Stopping right after the line with "hole mass (harmonic", please reproduce the material below exactly from its first line.

________

Computed values

## nickel nitride (Ni3N) [P6_322, no. 182], (0001) biaxial strain, ε = -1%
PBE+rVV10L results
volume: 9.7 Å³ per atom

## ZrTiSn2S8, sheet
GGA-PBE results
hole mass (harmonic mean over directions): 0.667 m_e

## Mn-Fe-Co-Ni compound MnFe2CoNi8 [Pmm2, no. 25], (010) biaxial strain, ε = +0.8%
GGA-PBE results
net moment: 1.30 μB per atom

## Cu-Ni-Sn compound Cu5NiSn2 [Pmm2, no. 25]
r²SCAN results
longest distance from Cu to its first shell of neighbours: 2.961 Å

## YCd4PO4 [P4/mmm, no. 123], (001) biaxial strain, ε = +2.4%
rev-vdW-DF2 results
remark: doubtful: it includes the strain energy of another functional's geometry
energy relative to the unstrained cell: 16.50 meV/atom

## tungsten molybdenum nitride (W2MoN3) [Amm2, no. 38]
GGA-PBEsol results
density of states within about 0.2 eV of the Fermi level: 0.506 states/eV per atom

## ordered Mg0.5Zn0.5O [R3m, no. 160], (0001) biaxial strain, ε = +1.6%
GGA-PBE results
lattice constant a: 3.323 Å
lattice constant c: 15.74 Å
density: 4.029 g/cm³
mean distance to the nearest neighbour: 2.002 Å
shortest distance from O to its first shell of neighbours: 1.998 Å
longest distance from O to its first shell of neighbours: 2.028 Å

## HfPtS4 [P2/m], -0.75% biaxial strain in the (100) plane
rev-vdW-DF2 results
theoretical smallest direct gap: 0.961 eV

## AgO4I [I-42m, no. 121]
LDA results
remark: doubtful: it includes the strain energy of another functional's geometry
energy of formation: -0.11 eV per atom

## rubidium niobium vanadium oxide (Rb2Nb4V2O13) [C2/m, no. 12]
PBE+U results
lattice constant a: 16.23 Å
lattice constant b: 4.046 Å
lattice constant c: 9.652 Å
β of the conventional cell: 99.70 °

## AgGaSeTe [P4/mmm]
r²SCAN results
volume: 22.7 Å³ per atom

## CSi11 [Cm, no. 8]
PET-OMat-S (machine-learned potential) results
volume: 18.4 Å³ per atom

## half-Heusler MnPdSb [F-43m, no. 216], non-spin-polarized
GGA-PBEsol results
remark: doubtful
density of states within about 0.4 eV of the Fermi level: 2.486 states/eV per atom

## HfZrTi2Mo2N6 [Pm, no. 6], (001) biaxial strain, ε = -2%
r²SCAN results
longest distance from Zr to its first shell of neighbours: 2.259 Å
strain normal to the (001) plane: 1.747 %

## ruthenium niobium oxide (RuNbO4) [Cmmm, no. 65], [010] axis strained uniaxially by -2.4%
GGA-PBE results
density of states within about 0.2 eV of the Fermi level: 0.622 states/eV per atom

## Co2Ni2SiGe3 [Pm, no. 6], (001) biaxial strain, ε = +0.8%
GGA-PBEsol results
volume: 12.7 Å³ per atom

## Ti3HfCN3 [R3m], +1% biaxial strain in the (0001) plane
optB88-vdW results
volume: 10.4 Å³ per atom

## Cs-Zn-Al compound CsZn2Al2 [I4/mmm, no. 139]
GGA-PBEsol results
lowest optical phonon at the zone centre (negative if imaginary): 44.09 cm⁻¹

## SnBiSbTe4, sheet, +1% uniaxial strain in its plane, at right angles to a shortest lattice vector
GGA-PBEsol results
mean electron mass: 0.10 electron masses

## NiCu3Al4 [Pmmm], +1.2% uniaxial strain along [100]
PET-OMat-S (machine-learned potential) results
volume: 12.9 Å³ per atom

## scandium indium nitride (Sc5InN6) [C2/m, no. 12]
r²SCAN results
volume: 11.6 Å³ per atom

## rutile (TiO2), shear strain of +5.4% between the [110] and [001] directions
GGA-PBEsol results
remark: without LO-TO splitting
top optical phonon: 797 cm⁻¹
experiment: unstrained TiO2 (rutile, P42/mnm): highest zone-centre phonon 826 cm⁻¹ (Raman)

## calcium zinc oxide (CaZnO2) [P-4m2, no. 115]
GGA-PBE results
elastic Debye temperature: 357.6 K

## Bi2O2Te [I4/mmm, no. 139], in the unit cell of Bi2O2Se
GGA-PBEsol results
elastic constant C44: 58.37 GPa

________

Output of the task:
Computed values

## nickel nitride (Ni3N) [P6_322, no. 182], (0001) biaxial strain, ε = -1%
PBE+rVV10L results
volume: 9.7 Å³ per atom

## ZrTiSn2S8, sheet
GGA-PBE results
hole mass (harmonic mean over directions): 0.667 m_e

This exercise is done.